#### [What the task asks]
Find the line with "The crystal is monoclinic (P2/m)." and the line with "Mg3Cd2Be2ZnS8 was derived" in the entries below; output exactly those two lines, every line between them, and no others.

#### [Supplied material]
Crystal record: FeTaO2Se2 (P2/m)

The starting structure is that of VO2 (P4_2/mnm), with V replaced by equal parts of Fe and Ta and half of the O replaced by Se in one ordered arrangement.

The geometry is from PBEsol (VASP, 520 eV cutoff) under symmetry constraints. Values from the machine-learned potential PET-OMat-S follow a separate relaxation.

Computing times, on virtual CPUs of a shared Intel Xeon server
Method | k-points | One run
PBEsol (VASP) | 11×6×3 | 2.7 min on 8 CPUs
PET-OMat-S | n/a | under 1 s on 1 CPU
One run is the wall time to compute the 12-atom cell from scratch, at fixed geometry with those k-points, plus any analysis of its bands, orbitals and charges, which differs between methods.

The relaxed crystal lies within 0.1 Å of the higher symmetry Cmmm. In a test of crystals so near a higher symmetry, about one in twenty had stopped over 1 meV per atom short of its minimum. The density of states is a broadened average over interpolated bands, and can be 20% or more from the value at the Fermi level itself. Bulk FeTaO2Se2 was computed with one antiparallel order, which can lower its symmetry. At its relaxed geometry under PBEsol, the parallel order ends about 80 meV per magnetic atom higher, and no other order was tried.

The crystal is monoclinic (P2/m). Its 12-atom cell in POSCAR format:
FeTaO2Se2
1.0
0 -3.0703 0
-1.5028 0 -5.4287
11.2659 0 0.0023
O Fe Se Ta
4 2 4 2
Direct
0.5 0.8137 0.4061
0.5 0.1863 0.0939
0.5 0.8137 0.9061
0.5 0.1863 0.5939
0.5 0.5 0.25
0.5 0.5 0.75
0 0.7083 0.1429
0 0.2917 0.3571
0 0.7083 0.6429
0 0.2917 0.8571
0 0 0
0 0 0.5

At 0 K, PET-OMat-S finds no imaginary vibration in a supercell of 24 atoms.

Property | PBEsol | PET-OMat-S
Formation energy (eV/atom) | −1.221 | n/a
Volume per atom (Å³) | 15.65 | 16.76
Bulk modulus (GPa) | n/a | 102
Density of states within 0.4 eV of E_F (states/eV per atom) | 0.52 | n/a

It has no band gap in PBEsol.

Monoclinic Mg3Cd2Be2ZnS8 from first principles

Mg3Cd2Be2ZnS8 was derived from Mg3Cd2Zn3Se8 (Cmm2; itself made from CdZn3Se4 by substitution) by replacing Se by S, then replacing 66.7% of the Zn by Be in an ordered pattern.

r2SCAN: meta-GGA DFT (VASP), gave the structure
HSE06@PBE: hybrid DFT (GPAW), at the r2SCAN geometry
PBEsol: plane-wave DFT (VASP), relaxed for itself

Computing times, on virtual CPUs of a shared server
Method | k-points | One run
r2SCAN (VASP) | 5×5×2 | not given
r2SCAN (GPAW) | 5×5×2 | 20 min on 8 CPUs
PBEsol (VASP) | 5×5×2 | not given
TPSS (Quantum ESPRESSO) | 5×5×2 | not given
HSE06@PBE (GPAW) | 3×3×1 | 2.1 min on 4 CPUs
One run is the wall time to compute the 16-atom cell from scratch, at fixed geometry with those k-points, plus any analysis of its bands, orbitals and charges, which differs between methods.

The formation energy's elemental references include the S8 molecule.

The crystal is monoclinic (P2). Its primitive cell in extended XYZ format, in Å:
16
Lattice="-3.8322 -3.8392 0 -3.8881 3.8951 0 0 0 -11.0036" pbc="T T T"
Mg -1.916 -1.92 -8.373
Mg -1.944 1.948 -8.386
Mg -3.86 0.028 -5.343
Be -3.86 0.028 -0.156
Be -1.944 1.948 -2.623
Zn -1.916 -1.92 -2.623
S -1.989 0.009 -6.913
S -5.732 0.047 -6.913
S -3.89 1.721 -9.84
S -3.83 -1.665 -9.84
S -2.133 0.132 -1.443
S -5.587 -0.076 -1.443
S -3.749 1.941 -3.815
S -3.972 -1.885 -3.815
Cd 0 0 -0.119
Cd 0 0 -5.38

At 0 K, the machine-learned potential PET-OMat-S finds no imaginary vibration in a supercell of 64 atoms. Its r2SCAN energy of mixing from Mg3Cd2Zn3S8 and Mg3Cd2Be3S8 in the Cmm2 structure is −7 meV/atom.

Band gap (eV): r2SCAN gives 3.20, HSE06@PBE gives 3.65, PBEsol gives 2.56
Formation energy (eV/atom): r2SCAN gives −1.202, PBEsol gives −1.019
Volume per atom (Å³): r2SCAN gives 20.53, PBEsol gives 20.21
Harmonic-mean electron mass (m_e): r2SCAN gives 0.256, PBEsol gives 0.232

In r2SCAN the gap is direct; the valence edge is mainly S p; the conduction edge is mainly S s and Cd s.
Sr2Co4CuSb3 (P-4m2)

This crystal was built from Sr2Rh4CuSb3 (P-4m2) by replacing Rh by Co.

Method
We optimised the atoms and lattice with plane-wave r2SCAN in VASP, keeping the symmetry. For comparison we relaxed it with PBEsol (GPAW) and the machine-learned potential SevenNet-l3i5.

Computing times, on virtual CPUs of a shared Intel Xeon server
Method | k-points | One run
r2SCAN (VASP) | 7×7×3 | not given
PBEsol (GPAW) | 7×7×3 | 3.8 min on 8 CPUs
SevenNet-l3i5 | n/a | under 1 s on 1 CPU
PBEsol+DMFT (w2dynamics) | 8×8×4 | not given
One run is the wall time to compute the 10-atom cell from scratch, at fixed geometry with those k-points, plus any analysis of its bands, orbitals and charges, which differs between methods. DMFT's k-points and times are for primitive cells, which can have fewer atoms, and one run covers its bands and all the iterations of its loop.

r2SCAN tends to overstate a metal's moments. The density of states is a broadened average over interpolated bands, and can be 20% or more from the value at the Fermi level itself. Bulk Sr2Co4CuSb3 was computed with parallel spins. At its relaxed geometry under PBEsol, one antiparallel start ends within 15 meV per magnetic atom, so the true order is left open. That test may not hold for r2SCAN, which finds much larger moments.

Structure
The crystal is tetragonal, P-4m2 (No. 115), with a = 4.370 Å, c = 10.423 Å. Its sites are Cu 1c (1/2, 1/2, 1/2); Sr 2g (0, 1/2, 0.2490); Co 1a (0, 0, 0), 1b (1/2, 1/2, 0), 2g (1/2, 0, 0.3763); Sb 1d (0, 0, 1/2), 2g (1/2, 0, 0.1229).

Properties
Property | r2SCAN | PBEsol | SevenNet-l3i5
Formation energy (eV/atom) | −0.210 | −0.237 | −0.243
Spin moment per atom (μB) | 0.47 | 0.05 | n/a
Volume per atom (Å³) | 19.91 | 18.67 | 19.51
Bulk modulus (GPa) | n/a | n/a | 75
Density of states at E_F (states/eV per atom) | 0.57 | 0.96 | n/a

It has no band gap in r2SCAN, and the states at the Fermi level are mainly Co d. The hybrid HSE06 in the program VASP has no result, as it failed a test of convergence. Dynamical mean-field theory (PBEsol+DMFT in w2dynamics; U = 7.3 eV and J = 0.88 eV on Co d; a static U of 2 eV on Sb p) describes the paramagnet at 600 K. Such results depend on U and J, and some true Mott insulators stay metals. The paramagnet is a Fermi liquid. It has a mass enhancement of 2.1 and unscreened d moments of up to 0.8 μB.

Stability
At 0 K, SevenNet-l3i5 finds no imaginary vibration in a supercell of 40 atoms.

Monoclinic W3MoS2Te6 from first principles

The starting structure is that of WTe2 (Pmn2_1), with 1/4 of the Te replaced by S and 1/4 of the W replaced by Mo in one ordered arrangement.

Method
Structure relaxed by PBE+D3(BJ) in the program VASP.

Computing times, on virtual CPUs of a shared server
Method | k-points | One run
PBE+D3(BJ) (VASP) | 6×10×3 | 3.8 min on 4 CPUs
One run is the wall time to compute the 12-atom cell from scratch, at fixed geometry with those k-points, plus any analysis of its bands, orbitals and charges, which differs between methods.

The density of states is a broadened average over interpolated bands, and can be 20% or more from the value at the Fermi level itself. The formation energy's elemental references include the S8 molecule.

Structure
The crystal is monoclinic, Pm (No. 6), with a = 6.249 Å, b = 3.363 Å, c = 13.155 Å, β = 92.2°. Its sites are S 1b (0.746, 1/2, 0.6362), 1b (0.096, 1/2, 0.8479); Mo 1b (0.994, 1/2, 0.4999); Te 1b (0.763, 1/2, 0.0903), 1a (0.254, 0, 0.6243), 1a (0.279, 0, 0.1380), 1a (0.877, 0, 0.3476), 1a (0.607, 0, 0.8604), 1b (0.374, 1/2, 0.3953); W 1a (0.008, 0, 0.9696), 1b (0.365, 1/2, 0.9844), 1a (0.638, 0, 0.5156).

Properties
Property | PBE+D3(BJ)
Formation energy (eV/atom) | −0.308
Volume per atom (Å³) | 23.02
Density of states within 0.4 eV of E_F (states/eV per atom) | 0.31

It has no band gap in PBE+D3(BJ), and the states at the Fermi level are mainly W d and Te p.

PbSnCO (R3m)

PbSnCO was built from PbSnCS (R3m; itself made from InP by substitution) by replacing S by O.

Structure relaxed by rev-vdW-DF2 in the program VASP.

Computing times, on virtual CPUs of a shared server
Method | k-points | One run
rev-vdW-DF2 (VASP) | 10×10×10 | 2.5 min on 1 CPU
One run is the wall time to compute the 4-atom cell from scratch, at fixed geometry with those k-points, plus any analysis of its bands, orbitals and charges, which differs between methods.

#### [Completed task]
The crystal is monoclinic (P2/m). Its 12-atom cell in POSCAR format:
FeTaO2Se2
1.0
0 -3.0703 0
-1.5028 0 -5.4287
11.2659 0 0.0023
O Fe Se Ta
4 2 4 2
Direct
0.5 0.8137 0.4061
0.5 0.1863 0.0939
0.5 0.8137 0.9061
0.5 0.1863 0.5939
0.5 0.5 0.25
0.5 0.5 0.75
0 0.7083 0.1429
0 0.2917 0.3571
0 0.7083 0.6429
0 0.2917 0.8571
0 0 0
0 0 0.5

At 0 K, PET-OMat-S finds no imaginary vibration in a supercell of 24 atoms.

Property | PBEsol | PET-OMat-S
Formation energy (eV/atom) | −1.221 | n/a
Volume per atom (Å³) | 15.65 | 16.76
Bulk modulus (GPa) | n/a | 102
Density of states within 0.4 eV of E_F (states/eV per atom) | 0.52 | n/a

It has no band gap in PBEsol.

Monoclinic Mg3Cd2Be2ZnS8 from first principles

Mg3Cd2Be2ZnS8 was derived from Mg3Cd2Zn3Se8 (Cmm2; itself made from CdZn3Se4 by substitution) by replacing Se by S, then replacing 66.7% of the Zn by Be in an ordered pattern.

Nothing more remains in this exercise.